The first Gordon Bell Prize for Climate Modeling was presented at SC23 in Denver. The award went to a team led by Sandia National Laboratories that had developed and run a model of the global atmosphere with unprecedentedly high resolution on Oak Ridge National Laboratory’s Frontier exascale supercomputer.
According to the ACM, the Gordon Bell Prize for Climate Modeling “aims to recognize innovative parallel computing contributions toward solving the global climate crisis.” The Sandia-led model was selected based on its potential to impact climate modeling and related fields.
Click here to listen to our podcast interview with Gordon Bell, discussing the prize last year.
“We have created the first global cloud-resolving model to simulate a world’s year of climate in a day,” said Sandia researcher Mark Taylor, the chief computational scientist of the Energy Exascale Earth Systems Model, or E3SM, an eight-lab project led by Lawrence Livermore National Lab and supported by the DOE’s Office of Science for the development of advanced climate models. “We’re ushering in a new era of accuracy.”
The E3SM model simulates critical aspects of Earth’s climate system, predicting potential impact on U.S. conditions in the coming decades, including extreme temperatures, droughts, floods, and rising sea levels.
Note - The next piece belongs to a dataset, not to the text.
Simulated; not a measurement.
{"material": "amorphous Al₂Sn₂O₇ on 3C-SiC", "family": "amorphous insulators on silicon, germanium and other cubic channels", "design": {"channel": "3C-SiC", "host": "Sn", "guest": "Al", "share": 0.5, "nitrogen": 0}, "what": "one periodic stack of amorphous Al₂Sn₂O₇ and 3C-SiC(001), with two interfaces", "formula": "Al16Sn16C60O76Si70", "method": "A stack is periodic, with two abrupt interfaces on 3C-SiC(001), and has no native oxide, interlayer, hydrogen or fixed charge. Both of the channel's faces end in Si. The insulator has just enough extra anions to take the electrons of the faces' cut bonds. The insulator was melted and quenched between the faces by the learned potential PET-MAD, with every mass set to 25 u, under restraints that keep the channel whole, its back bonds free of anions, the anions apart and the film unpolarised. Then r²SCAN relaxed it for up to about eight steps at one k-point, with the channel's inner planes held, and lined up the two sides by the potentials at their atoms. The insulator's edges are medians over 6 cells of the glass alone, which PET-MAD quenched and r²SCAN relaxed. They are from PBE0 with 1/ε∞ of exact exchange, in one snapshot of PET-MAD's zero-point and 300 K vibrations. The channel's edges are HSE06's at r²SCAN's lattice, with the valence edge raised as spin–orbit coupling raises r²SCAN's. The code is our DFT code, but for the channel's lattice and spin–orbit shift and the glass's ε∞, which are VASP's.", "check_against_measurements": {"summary": "This method failed its check, against internal photoemission from one group on 12 channels and photoemission from seven groups on silicon. Between channels, a change in the insulator's conduction edge over the channel's valence edge was 0.68 eV off (root mean square), where 0.5 was allowed and predicting no change gives 0.70. A change of insulator was 0.69 eV off for electrons, against 0.64, and 0.87 for holes, against 0.92. Without silica, both were about twice as far off as predicting no change. Against internal photoemission, the conduction edges of insulators other than silica lay 0.5 eV too low on silicon, on average, and 0.5 eV too high on germanium. Barriers for holes were 0.7 eV too high on average, and Al₂O₃'s and HfO₂'s on silicon 0.9 to 2.3 eV too high. Nine of the alloy channels weren't compared, SiGe among them. The channel's gap, which the barrier for electrons subtracts, is unchecked, as are the density, the permittivity and the bonds.", "properties": {}}, "caveats": ["The potential feels no long-range field, and it sets where the ions near the interface end up, and so the interface's dipole. Melting eight pairs again in r²SCAN moved their mean barriers by up to 0.7 eV, and the standard errors leave that out.", "A stack has a gap if r²SCAN gives it over 0.3 eV at its one k-point. The others are averaged in, and the mean is unsound if they are the majority.", "By our own rule, a cell is partly crystallised if its cations' strongest Bragg peak is over half a perfect crystal's. Glassy ones have 0.15 to 0.4 of it, and some lie between.", "The hybrid's gaps of these glasses can miss those of real films by about 2 eV either way. Silica's is 9.9 eV against a measured 8.9 (Afanas'ev and Stesmans, 2000)."], "this_stack": {"electron_barrier_ev": -0.614, "hole_barrier_ev": 2.731, "r2scan_gap_at_one_k_point_ev": 0.032}, "mean_of_all_stacks": {"electron_barrier_ev": -0.317, "hole_barrier_ev": 2.433, "percent_with_a_gap": 70.0}, "partly_crystallised": false, "strongest_bragg_peak_of_the_cations": 0.271, "mean_atom_of_the_channel_faces": {"bonds_to_insulator_anions": 2.05, "bonds_to_insulator_cations": 0.0, "bonds_along_the_face": 0.0, "share_with_under_four_bonds": 0.0}, "largest_force_left_ev_angstrom": 0.105, "quench_ps": 13.8, "structure_from_learned_potential": {"lattice_angstrom": [[8.708, 4.354, 0.0], [-4.354, 8.708, 0.0], [0.0, 0.0, 30.066]], "sites_fractional": [["Si", 0.0308, 0.9955, 0.4377], ["Si", 0.3136, 0.1075, 0.4302], ["Si", 0.1742, 0.3761, 0.4357], 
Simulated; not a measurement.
{"series": "Ions by the loss of I from GaClₙI, in the gas", "what_changes": "the number of Cl ligands, n", "about": "These values are gathered from the members' own records, and the series may have further members that aren't given here. A pair of members is compared in the methods that have both. The methods disagree on it if two put it in opposite orders, each by more than any stated margin, and it's otherwise too close to tell if one is within that margin. Signs are counted likewise. A percentage is null where the mean size is within the margin. Agreement between methods doesn't show that they're right.", "quantities": [{"quantity": "the threshold at 0 K of dissociative attachment, with the electron on what is lost, in eV", "methods_and_checks": ["A threshold is the least energy that an electron has to bring for the parts at rest, with no barrier or resonance calculated, and a negative one means that the step gives out energy. Single points in PySCF, in a triple-zeta basis with diffuse functions (quadruple zeta for CCSD(T)), on ωB97X-D3(BJ) structures, with a shared spin–orbit shift and, unless the value is vertical, zero-point energy. A member may never have been made. Thresholds of attachment aren't checked against measurements."], "members": [{"member": "e⁻ + GaI → Ga + I⁻", "ωB97M-V": 0.42, "PBE0-D3(BJ)": 0.52, "r²SCAN-D4": 0.51, "B2GP-PLYP-D3(BJ)": 0.6, "CCSD(T)": 0.43}, {"member": "e⁻ + GaClI → GaCl + I⁻", "ωB97M-V": -2.17, "PBE0-D3(BJ)": -1.93, "r²SCAN-D4": -1.88, "B2GP-PLYP-D3(BJ)": -1.97, "CCSD(T)": -2.14}, {"member": "e⁻ + GaCl2I → GaCl2 + I⁻", "ωB97M-V": -0.11, "PBE0-D3(BJ)": -0.07, "r²SCAN-D4": -0.13, "B2GP-PLYP-D3(BJ)": 0.03, "CCSD(T)": -0.03}], "agreement": {"margin": 0.05, "all methods": {"on_each_member's_sign": {"agree": 2, "disagree": 0, "too_close_to_tell": 1}, "on_each_pair's_order": {"agree": 3, "disagree": 0}}, "PBE0-D3(BJ) against ωB97M-V": {"on_each_member's_sign": {"agree": 3, "disagree": 0}, "on_each_pair's_order": {"agree": 3, "disagree": 0}, "mean_difference": 0.127, "mean_absolute_difference_as_percent_of_the_mean_size": 14.1, "mean_absolute_difference_in_changes_between_members_as_percent_of_their_mean_size": 7.7}, "r²SCAN-D4 against ωB97M-V": {"on_each_member's_sign": {"agree": 3, "disagree": 0}, "on_each_pair's_order": {"agree": 3, "disagree": 0}, "mean_difference": 0.12, "mean_absolute_difference_as_percent_of_the_mean_size": 14.8, "mean_absolute_difference_in_changes_between_members_as_percent_of_their_mean_size": 12.0}, "B2GP-PLYP-D3(BJ) against ωB97M-V": {"on_each_member's_sign": {"agree": 2, "disagree": 0, "too_close_to_tell": 1}, "on_each_pair's_order": {"agree": 3, "disagree": 0}, "mean_difference": 0.173, "mean_absolute_difference_as_percent_of_the_mean_size": 19.3, "mean_absolute_difference_in_changes_between_members_as_percent_of_their_mean_size": 2.3}, "CCSD(T) against ωB97M-V": {"on_each_member's_sign": {"agree": 2, "disagree": 0, "too_close_to_tell": 1}, "on_each_pair's_order": {"agree": 3, "disagree": 0}, "mean_difference": 0.04, "mean_absolute_difference_as_percent_of_the_mean_size": 4.4, "mean_absolute_difference_in_changes_between_members_as_percent_of_their_mean_size": 2.7}}}, {"quantity": "the threshold at 0 K of dissociative ionisation, in eV", "methods_and_checks": ["A threshold is the least energy that an electron has to bring for the parts at rest, with no barrier or resonance calculated, and a negative one means that the step gives out energy. Single points in PySCF, in a triple-zeta basis with diffuse functions (quadruple zeta for CCSD(T)), on ωB97X-D3(BJ) structures, with a shared spin–orbit shift and, unless the value is vertical, zero-point energy. A member may never have been made. The check that follows covers only the members that are marked as within it. On 16 measured thresholds of dissociative ionisation (of halomethanes, three hydrides and three carbonyls), ωB97M-V is off by a mean of 0.25 eV (2.1%), which passes the limit of 3% that was set beforehand, as do its trends."], "members": [{"member": "e⁻ + GaI → Ga⁺ + I + 2 e⁻", "ωB97M-V": 9.26, "PBE0-D3(BJ)": 9.53, "r²SCAN-D4": 9.68, "B2GP-PLYP-D3(BJ)": 9.46, "CCSD(T)": 9.35}, {"member": "e⁻ + GaClI → GaCl⁺ + I + 2 e⁻", "ωB97M-V": 10.68, "PBE0-D3(BJ)": 10.85, "r²SCAN-D4": 10.96, "B2GP-PLYP-D3(BJ)": 10.79, "CCSD(T)": 10.74}, {"member": "e⁻ + GaCl2I → GaCl2⁺ + I + 2 e⁻", "ωB97M-V": 10.94, "PBE0-D3(BJ)": 11.07, "r²SCAN-D4": 11.14, "B2GP-PLYP-D3(BJ)": 11.05, "CCSD(T)": 11.03}], "agreement": {"margin": 0.05, "all methods": {"on_each_member's_sign": {"agree": 3, "disagree": 0}, "on_each_pair's_order": {"agree": 3, "disagree": 0}}, "PBE0-D3(BJ) against ωB97M-V": {"on_each_member's_sign": {"agree": 3, "disagree": 0}, "on_each_pair's_order": {"agree": 3, "disagree": 0}, "mean_difference": 0.19, "mean_absolute_difference_as_percent_of_the_mean_size": 1.8, "mean_absolute_difference_in_changes_between_members_as_percent_of_their_mean_size": 8.3}, "r²SCAN-D4 against ωB97M-V": {"on_each_member's_sign": {"agree": 3, "disagree": 0}, "on_each_pair's_order": {"agree": 3, "disagree": 0}, "mean_difference": 0.3, "mean_absolute_difference_as_percent_of_the_mean_size": 2.9, "mean_absolute_difference_in_changes_between_members_as_percent_of_their_mean_size": 13.1}, "B2GP-PLYP-D3(BJ) against ωB97M-V": {"on_each_member's_sign": {"agree": 3, "disagree": 0}, "on_each_pair's_order": {"agree": 3, "disagree": 0}, "mean_difference": 0.14, "mean_absolute_difference_as_percent_of_the_mean_size": 1.4, "mean_absolute_difference_in_changes_between_members_as_percent_of_their_mean_size": 5.4}, "CCSD(T) against ωB97M-V": {"on_each_member's_sign": {"agree": 3, "disagree": 0}, "on_each_pair's_order": {"agree": 3, "disagree": 0}, "mean_difference": 0.08, "mean_absolute_difference_as_percent_of_the_mean_size": 0.8, "mean_absolute_difference_in_changes_between_members_as_percent_of_their_mean_size": 1.8}}}, {"quantity": "the threshold at 0 K of dissociative attachment, with the electron on what remains, in eV", "methods_and_checks": ["A threshold is the least energy that an electron has to bring for the parts at rest, with no barrier or resonance calculated, and a negative one means that the step gives out energy. Single points in PySCF, in a triple-zeta basis with diffuse functions (quadruple zeta for CCSD(T)), on ωB97X-D3(BJ) structures, with a shared spin–orbit shift and, unless the value is vertical, zero-point energy. A member may never have been made. Thresholds of attachment aren't checked against measurements."], "members": [{"member": "e⁻ + GaI → Ga⁻ + I", "note": "One determinant may give only part of the spin–orbit lowering of the free Ga⁻, so thresholds that produce it may be too high.", "ωB97M-V": 3.17, "PBE0-D3(BJ)": 3.16, "r²SCAN-D4": 3.09, "B2GP-PLYP-D3(BJ)": 3.34, "CCSD(T)": 3.12}, {"member": "e⁻ + GaClI → GaCl⁻ + I", "ωB97M-V": 0.6, "PBE0-D3(BJ)": 0.77, "r²SCAN-D4": 0.8, "B2GP-PLYP-D3(BJ)": 0.78, "CCSD(T)": 0.61}, {"member": "e⁻ + GaCl2I → GaCl2⁻ + I", "ωB97M-V": -0.3, "PBE0-D3(BJ)": -0.08, "r²SCAN-D4": -0.07, "B2GP-PLYP-D3(BJ)": -0.08, "CCSD(T)": -0.19}], "agreement": {"margin": 0.05, "all methods": {"on_each_member's_sign": {"agree": 3, "disagree": 0}, "on_each_pair's_order": {"agree": 3, "disagree": 0}}, "PBE0-D3(BJ) against ωB97M-V": {"on_each_member's_sign": {"agree": 3, "disagree": 0}, "on_each_pair's_order": {"agree": 3, "disagree": 0}, "mean_difference": 0.127, "mean_absolute_difference_as_percent_of_the_mean_size": 9.8, "mean_absolute_difference_in_changes_between_members_as_percent_of_their_mean_size": 6.6}, "r²SCAN-D4 against ωB97M-V": {"on_each_member's_sign": {"agree": 3, "disagree": 0}, "on_each_pair's_order": {"agree": 3, "disagree": 0}, "mean_difference": 0.117, "mean_absolute_difference_as_percent_of_the_mean_size": 12.5, "mean_absolute_difference_in_changes_between_members_as_percent_of_their_mean_size": 8.9}, "B2GP-PLYP-D3(BJ) against ωB97M-V": {"on_each_member's_sign": {"agree": 3, "disagree": 0}, "on_each_pair's_order": {"agree": 3, "disagree": 0}, "mean_difference": 0.19, "mean_absolute_difference_as_percent_of_the_mean_size": 14.0, "mean_absolute_difference_in_changes_between_members_as_percent_of_their_mean_size": 1.4}, "CCSD(T) against ωB97M-V": {"on_each_member's_sign": {"agree": 3, "disagree": 0}, "on_each_pair's_order": {"agree": 3, "disagree": 0}, "mean_difference": 0.0233, "mean_absolute_difference_as_percent_of_the_mean_size": 4.2, "mean_absolute_difference_in_changes_between_members_as_percent_of_their_mean_size": 4.6}}}]}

Taylor, who led the Gordon Bell submission, detailed the team’s record-setting demonstration of SCREAM, the Simple Cloud Resolving E3SM. Atmosphere Model, on Oak Ridge National Laboratory’s Frontier supercomputer.
SCREAM is a full-featured atmospheric general-circulation model developed for very fine-resolution simulations on exascale machines, incorporating state-of-the-art parameterizations for fluid dynamics, microphysics, moist turbulence, and radiation. SCREAM, led by Peter Caldwell of LLNL, achieved these novel results through a close collaboration between atmospheric and computational scientists.
SCREAM consists of combining four key innovations:
- Portable C++ innovations, including using the Kokkos programming model, a C++ library for on-node parallelism
- Algorithmic innovations, including formulations that help the core of the model conserve energy with exact time-stepping
- Subgrid physical parameterizations, a class of models used in climate simulations
- I/O Strategy: SCREAM uses the Software for Caching Output and Reads for Parallel I/O (SCORPIO) library and the Adaptable Input Output System I/O (ADIOS) library
Regarding resources, SCREAM used 32768 graphics-processing units (GPUs) on 8192 Frontier nodes and obtained a record-setting performance of 1.26 simulated years per day for realistic cloud-resolving simulations.
The members of the team are Mark A. Taylor, Luca Bertagna, Conrad Clevenger, James G. Foucar, Oksana Guba, Benjamin R. Hillman, Andrew G. Salinger (all of Sandia National Laboratories); Peter M. Caldwell, Aaron S. Donahue, Noel Keen, Christopher R. Terai, Renata B. McCoy, David C. Bader (all of Lawrence Livermore National Laboratory); Jayesh Krishna, Danqing Wu (both of Argonne National Laboratory); Matthew R. Norman, Sarat Sreepathi (both of Oakridge National Laboratory); James B. White III (Hewlett Packard Enterprise); and L. Ruby Leung (Pacific Northwest National Laboratory).